Oliver Tambo married a woman named Adelaide whom he met at the Youth Congress held by the African National Congress (ANC). At the time, Adelaide was working as a nurse when the two met. The couple had three children together and were buried side by side at Tambo’s final resting place in Benoni, Johannesburg.
Early Life and Background
Born on October 27, 1917, as Oliver Reginald Kaizana Tambo in the village of Nkantolo, Bizana, he came from the people of the Pondo tribe. Coming from a humble family of farmers, his father, a man, named Mzimeni, also worked as a salesperson while his mother Julia was illiterate. For his primary education, he attended a school at Holy Cross Mission and transferred in Johannesburg at St. Peter’s.

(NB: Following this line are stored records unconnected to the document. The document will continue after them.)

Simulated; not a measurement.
{"series": "The ions of MoF2X2, in the gas", "what_changes": "the ligand X", "about": "These values are gathered from the members' own records, and the series may have further members that aren't given here. A pair of members is compared in the methods that have both. The methods disagree on it if two put it in opposite orders, each by more than any stated margin, and it's otherwise too close to tell if one is within that margin. Signs are counted likewise. A percentage is null where the mean size is within the margin. Agreement between methods doesn't show that they're right.", "quantities": [{"quantity": "the vertical ionisation energy, in eV", "methods_and_checks": ["Single points in PySCF, in a triple-zeta basis with diffuse functions (quadruple zeta for CCSD(T)), on ωB97X-D3(BJ) structures, with a shared spin–orbit shift and, unless the value is vertical, zero-point energy. A member may never have been made. The check that follows covers only the members that are marked as within it. On 24 measured vertical ionisation energies of transition metals' compounds (d⁰ and d¹⁰ halides and oxides, metallocenes and two carbonyls), ωB97M-V is off by a mean of 0.22 eV (2.3%), which passes the limit of 5% that was set beforehand, as do its trends."], "members": [{"member": "MoCp2F2 (X = Cp)", "ωB97M-V": 6.71, "PBE0-D3(BJ)": 6.58, "r²SCAN-D4": 6.5, "B2GP-PLYP-D3(BJ)": 6.6}, {"member": "MoH2F2 (X = H)", "note": "The singlet of MoH2F2 lies too close to its triplet to be sure of its spin.", "ωB97M-V": 9.52, "PBE0-D3(BJ)": 9.53, "r²SCAN-D4": 9.34, "B2GP-PLYP-D3(BJ)": 9.44, "CCSD(T)": 9.44}, {"member": "MoF2Cl2 (X = Cl)", "ωB97M-V": 9.52, "PBE0-D3(BJ)": 9.39, "r²SCAN-D4": 9.05, "B2GP-PLYP-D3(BJ)": 9.17, "CCSD(T)": 9.3}], "agreement": {"margin": 0.05, "all methods": {"on_each_member's_sign": {"agree": 3, "disagree": 0}, "on_each_pair's_order": {"agree": 2, "disagree": 0, "too_close_to_tell": 1}}, "PBE0-D3(BJ) against ωB97M-V": {"on_each_member's_sign": {"agree": 3, "disagree": 0}, "on_each_pair's_order": {"agree": 2, "disagree": 0, "too_close_to_tell": 1}, "mean_difference": -0.0833, "mean_absolute_difference_as_percent_of_the_mean_size": 1.0, "mean_absolute_difference_in_changes_between_members_as_percent_of_their_mean_size": 5.0}, "r²SCAN-D4 against ωB97M-V": {"on_each_member's_sign": {"agree": 3, "disagree": 0}, "on_each_pair's_order": {"agree": 2, "disagree": 0, "too_close_to_tell": 1}, "mean_difference": -0.287, "mean_absolute_difference_as_percent_of_the_mean_size": 3.3, "mean_absolute_difference_in_changes_between_members_as_percent_of_their_mean_size": 10.3}, "B2GP-PLYP-D3(BJ) against ωB97M-V": {"on_each_member's_sign": {"agree": 3, "disagree": 0}, "on_each_pair's_order": {"agree": 2, "disagree": 0, "too_close_to_tell": 1}, "mean_difference": -0.18, "mean_absolute_difference_as_percent_of_the_mean_size": 2.1, "mean_absolute_difference_in_changes_between_members_as_percent_of_their_mean_size": 9.6}, "CCSD(T) against ωB97M-V": {"on_each_member's_sign": {"agree": 2, "disagree": 0}, "on_each_pair's_order": {"agree": 0, "disagree": 0, "too_close_to_tell": 1}, "mean_difference": -0.15, "mean_absolute_difference_as_percent_of_the_mean_size": 1.6, "mean_absolute_difference_in_changes_between_members_as_percent_of_their_mean_size": null}}}, {"quantity": "the adiabatic ionisation energy, in eV", "methods_and_checks": ["Single points in PySCF, in a triple-zeta basis with diffuse functions (quadruple zeta for CCSD(T)), on ωB97X-D3(BJ) structures, with a shared spin–orbit shift and, unless the value is vertical, zero-point energy. A member may never have been made. The check that follows covers only the members that are marked as within it. On 23 measured adiabatic ionisation energies of transition metals' compounds (small oxides, carbonyls, Cp compounds and three monofluorides), ωB97M-V is off by a mean of 0.22 eV (2.9%), which passes the limit of 5% that was set beforehand, as do its trends."], "members": [{"member": "MoCp2F2 (X = Cp)", "ωB97M-V": 6.38, "PBE0-D3(BJ)": 6.25, "r²SCAN-D4": 6.17, "B2GP-PLYP-D3(BJ)": 6.29}, {"member": "MoH2F2 (X = H)", "note": "MoH2F2⁺ has 1 new H–H contact at a bonding distance (0.89 Å). So this value isn't comparable with an intact ion's. The singlet of MoH2F2 lies too close to its triplet to be sure of its spin.", "ωB97M-V": 8.88, "PBE0-D3(BJ)": 9.01, "r²SCAN-D4": 9.06, "B2GP-PLYP-D3(BJ)": 8.92, "CCSD(T)": 8.95}, {"member": "MoF2Cl2 (X = Cl)", "ωB97M-V": 9.19, "PBE0-D3(BJ)": 9.06, "r²SCAN-D4": 8.82, "B2GP-PLYP-D3(BJ)": 8.94, "CCSD(T)": 9.06}], "agreement": {"margin": 0.05, "all methods": {"on_each_member's_sign": {"agree": 3, "disagree": 0}, "on_each_pair's_order": {"agree": 2, "disagree": 1}}, "PBE0-D3(BJ) against ωB97M-V": {"on_each_member's_sign": {"agree": 3, "disagree": 0}, "on_each_pair's_order": {"agree": 2, "disagree": 0, "too_close_to_tell": 1}, "mean_difference": -0.0433, "mean_absolute_difference_as_percent_of_the_mean_size": 1.6, "mean_absolute_difference_in_changes_between_members_as_percent_of_their_mean_size": 9.3}, "r²SCAN-D4 against ωB97M-V": {"on_each_member's_sign": {"agree": 3, "disagree": 0}, "on_each_pair's_order": {"agree": 2, "disagree": 1}, "mean_difference": -0.133, "mean_absolute_difference_as_percent_of_the_mean_size": 3.1, "mean_absolute_difference_in_changes_between_members_as_percent_of_their_mean_size": 19.6}, "B2GP-PLYP-D3(BJ) against ωB97M-V": {"on_each_member's_sign": {"agree": 3, "disagree": 0}, "on_each_pair's_order": {"agree": 2, "disagree": 0, "too_close_to_tell": 1}, "mean_difference": -0.1, "mean_absolute_difference_as_percent_of_the_mean_size": 1.6, "mean_absolute_difference_in_changes_between_members_as_percent_of_their_mean_size": 10.3}, "CCSD(T) against ωB97M-V": {"on_each_member's_sign": {"agree": 2, "disagree": 0}, "on_each_pair's_order": {"agree": 1, "disagree": 0}, "mean_difference": -0.03, "mean_absolute_difference_as_percent_of_the_mean_size": 1.1, "mean_absolute_difference_in_changes_between_members_as_percent_of_their_mean_size": 64.5}}}, {"quantity": "the adiabatic electron affinity, in eV", "methods_and_checks": ["Single points in PySCF, in a triple-zeta basis with diffuse functions (quadruple zeta for CCSD(T)), on ωB97X-D3(BJ) structures, with a shared spin–orbit shift and, unless the value is vertical, zero-point energy. A member may never have been made. On 35 measured adiabatic electron affinities of transition metals' compounds (mostly oxides and carbonyls, with only two halides), ωB97M-V is off by a mean of 0.21 eV (9.9%), which passes the limit of 12% that was set beforehand, as do its trends. That is provisional, since 1 more, among the largest, hadn't ended."], "members": [{"member": "MoCp2F2 (X = Cp)", "note": "MoCp2F2⁻ has 2 stretched or broken Mo–C bonds (3.79, 3.80 Å). So this value isn't comparable with an intact ion's.", "ωB97M-V": 1.14, "PBE0-D3(BJ)": 1.14, "r²SCAN-D4": 1.1, "B2GP-PLYP-D3(BJ)": 0.79}, {"member": "MoH2F2 (X = H)", "note": "The singlet of MoH2F2 lies too close to its triplet to be sure of its spin. The doublet of MoH2F2⁻ lies too close to its quartet to be sure of its spin.", "ωB97M-V": 1.41, "PBE0-D3(BJ)": 1.35, "r²SCAN-D4": 1.29, "B2GP-PLYP-D3(BJ)": 1.36, "CCSD(T)": 1.45}, {"member": "MoF2Cl2 (X = Cl)", "ωB97M-V": 2.69, "PBE0-D3(BJ)": 2.49, "r²SCAN-D4": 2.34, "B2GP-PLYP-D3(BJ)": 2.53, "CCSD(T)": 2.66}], "agreement": {"margin": 0.05, "all methods": {"on_each_member's_sign": {"agree": 3, "disagree": 0}, "on_each_pair's_order": {"agree": 3, "disagree": 0}}, "PBE0-D3(BJ) against ωB97M-V": {"on_each_member's_sign": {"agree": 3, "disagree": 0}, "on_each_pair's_order": {"agree": 3, "disagree": 0}, "mean_difference": -0.0867, "mean_absolute_difference_as_percent_of_the_mean_size": 5.0, "mean_absolute_difference_in_changes_between_members_as_percent_of_their_mean_size": 12.9}, "r²SCAN-D4 against ωB97M-V": {"on_each_member's_sign": {"agree": 3, "disagree": 0}, "on_each_pair's_order": {"agree": 3, "disagree": 0}, "mean_difference": -0.17, "mean_absolute_difference_as_percent_of_the_mean_size": 9.7, "mean_absolute_difference_in_changes_between_members_as_percent_of_their_mean_size": 20.0}, "B2GP-PLYP-D3(BJ) against ωB97M-V": {"on_each_member's_sign": {"agree": 3, "disagree": 0}, "on_each_pair's_order": {"agree": 3, "disagree": 0}, "mean_difference": -0.187, "mean_absolute_difference_as_percent_of_the_mean_size": 10.7, "mean_absolute_difference_in_changes_between_members_as_percent_of_their_mean_size": 19.4}, "CCSD(T) against ωB97M-V": {"on_each_member's_sign": {"agree": 2, "disagree": 0}, "on_each_pair's_order": {"agree": 1, "disagree": 0}, "mean_difference": 0.005, "mean_absolute_difference_as_percent_of_the_mean_size": 1.7, "mean_absolute_difference_in_changes_between_members_as_percent_of_their_mean_size": 5.5}}}, {"quantity": "the peak of the total cross section for ionisation by electrons, in Å²", "methods_and_checks": ["The binary-encounter-Bethe (BEB) model, on Hartree–Fock orbitals from PySCF, with core potentials beyond Ne. On 1 measured peak cross section of a transition metal's compound, BEB is off by 0.30 Å² (2.0%), but that is too few to judge."], "members": [{"member": "MoCp2F2 (X = Cp)", "BEB": 27.2}, {"member": "MoH2F2 (X = H)", "note": "The singlet of MoH2F2 lies too close to its triplet to be sure of its spin.", "BEB": 6.8}, {"member": "MoF2Cl2 (X = Cl)", "BEB": 11.3}]}, {"quantity": "the mean static electronic polarisability, in Å³", "methods_and_checks": ["ωB97M-V without its VV10 term, in PySCF, with all electrons in x2c-TZVPPall and diffuse functions. The polarisability is the electronic part alone, from the dipole in small static fields. The check that follows covers only the members that are marked as within it. On 16 measured polarisabilities (of hydrides, halides, three metallocenes and OsO4), ωB97M-V is off by a mean of 0.31 Å³ (3.6%), which passes the limit of 6% that was set beforehand, as do its trends."], "members": [{"member": "MoCp2F2 (X = Cp)", "ωB97M-V": 20.5}, {"member": "MoH2F2 (X = H)", "note": "The singlet of MoH2F2 lies too close to its triplet to be sure of its spin.", "ωB97M-V": 6.22}, {"member": "MoF2Cl2 (X = Cl)", "ωB97M-V": 10.2}]}]}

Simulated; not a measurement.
{"formula": "La2ScNi9", "space_group": "R-3m", "property": "magnetic moments under pressure", "method": {"name": "r²SCAN, from cells of slightly less and more volume with the shape and atoms relaxed, at 0 K", "program": "dft", "known_error": "In our tests of r²SCAN on three strongly magnetic metals, the net moment's fall with pressure was within 12% of the measured one in two of them, but three times too small in YFe₂, and in 29 crystals whose d ln m/d ln V was 1 or more, another meta-GGA found no magnetic order in half, and typically differed by a factor of two in the rest."}, "caution": "The crystal's structure or ground state is in some doubt; see the notes after the results.", "structure": {"cell": {"a": 4.89, "c": 24.987}, "sites": [["La", "6c", 0, 0, 0.1359], ["Sc", "3a", 0, 0, 0], ["Ni", "3b", 0, 0, 0.5], ["Ni", "6c", 0, 0, 0.3329], ["Ni", "18h", 0.1663, 0.8337, 0.4104]], "relaxed_in": "r²SCAN", "starting_structure": "a calculated one from the Alexandria database"}, "values": {"log_moment_slope_with_log_volume": 2.98, "hydrostatic_bulk_modulus_GPa": 129}, "ground_state": {"method": "r²SCAN", "program": "dft", "energy_above_hull_meV_per_atom": 53, "magnetic_order": "antiferromagnetic", "kind_of_order_is_decided_in_this_method": false}, "notes_on_the_results": {"notes": ["With 2% less and more volume (steps of 0.02 in ln V), and the shape and atoms relaxed, in the same magnetic order, the pressure changes by +2.70 and −2.46 GPa, which is a bulk modulus of 129 GPa. Each 1% of volume changes a by 0.29% and c by 0.41%.", "The integral of the spin density's size, which is 0.25 μB per atom, changes by −6.20% when squeezed and by +5.72% when stretched, so d ln m/d ln V is 2.98.", "The remaining notes are on the crystal's structure and ground state.", "The magnetic order is undecided, since the lowest states are too close to rank with confidence. DFT often gives a metal weak moments that the real one lacks, so this one's may not be real."]}, "run_times": {"this_property": ["r²SCAN relaxation in a fixed cell, 5 runs (24 atoms, 256 k-points, spin-polarised): from 89 s (3 steps) to 3.7 min (4 steps) on 16 vCPUs (Intel Xeon), summing to 11 min."]}}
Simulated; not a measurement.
{"title": "Selective deposition: binding and first reactions of MoCl₅ [molybdenum pentachloride] on bare W(110)", "notation": "A star marks what is bound to the surface.", "series": [{"series": "Selective deposition: MoCl₅ [molybdenum pentachloride] on each surface", "what_changes": "the surface"}, {"series": "Selective deposition: each precursor on bare W(110)", "what_changes": "the precursor"}], "method": {"slab": "The slab was cut from the bulk crystal, with 4 atomic layers. The lowest 2 are held at the bulk's places. For this record DFT relaxed all but the 32 held atoms of the slab's 64 (W₆₄), in a periodic cell of 10.95 by 10.95 Å at 109° (1.13 nm²) that is 25 Å high.", "dft": "Plane-wave PAW DFT, with a cutoff of 510 eV (around which the plane waves fade out), a 3×3 mesh of k-points centred on Γ, Gaussian smearing of 0.2 eV and a dipole correction. Each gas is one molecule in a box, at the same cutoff. Structures were converged on r²SCAN+rVV10's own forces, to 0.03 eV/Å unless a doubt says otherwise, by our optimiser, in which a learned potential only chooses the next point. Each energy is then a single point with a search for lower electronic states, magnetic ones included. The values in optB88-vdW, rev-vdW-DF2 and RPBE are such single points on r²SCAN+rVV10's structures, and not those methods' own minima or saddles. RPBE has no dispersion term, so can put a state that dispersion binds, as it does a large adsorbed molecule, far too high.", "search_for_poses": "Poses of the whole molecule were proposed by the learned potential PET-MAD-S 1.6.0 and another learned potential, from 208 starts and by brief heating. DFT relaxed 6 of the lowest. The bound state is the lowest that stayed whole, of those and of the reactions' own starts, and a lower one may exist.", "search_for_reactions": "The sorts of reaction were chosen by rule, from the molecule's groups and the face's sites. Each was searched with the potential PET-MAD (PET-MAD-S 1.6, learned from r²SCAN without spin), with D3(BJ) added, from many docked starts at a few sites of each kind and from the lowest poses, by climbing from half-made bonds and by driving them. DFT followed the likeliest paths of the likeliest sorts, going by their tops and by how firmly their products are held. A product is its own path's, and a lower one may lie at another site. A saddle has a negative curvature in DFT, and was followed down on both sides. No barrier was searched for between the gas, the bound state and a path's own start. A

A brilliant student, he was awarded a scholarship to the prestigious University of Fort Hare for a time. During that time, Fort Hare was the only university which admitted black students, but due to his activism, he was expelled alongside other students, including Nelson Mandela.
Civil Activism Career
Oliver Tambo's passion for the development of his country started as far back as his university days wherein in 1943, he was one of the co-founders of the ANC’s Youth League with Nelson Mandela and Walter Sisulu. That same year, he became the group’s first National Secretary and five years later in1948 he became one of the members of the National Executive.
In 1955, when Sisulu was banned by the South African Government, he took his position as the Secretary-General of the ANC and three years later in 1958, he became the ANC’s, Deputy President. Shortly after, he was banned for five years by the government. This, in turn, led to his relocation to Muswell Hill, London where he was tasked for the activities of the opposition towards the apartheid.
Following the death of Chief Albert Lutuli who was then the ANC’s president, Tambo became Acting President in 1967.
Under his administration, Oliver Tambo was named by the Truth and Reconciliation Commission (TRC) who gave the green sign for the orchestrated attack of the 1983 Church Street bombing. The bombing took place on May 20, 1983, with a casualty count of 217 people and the death of 19 civilians. The blast was said to be executed by the Umkhonto we Sizwe (MK), a special operations unit by the ANC led by Aboobaker Ismail.
Tambo managed to return to his homeland in 1990 when newly appointed South African President F.W. de Klerk lifted the ban against the ANC. A year after his return in 1991, he relinquished his position as president to Nelson Mandela and became the group’s chairman which he executed until his death three years later in 1994.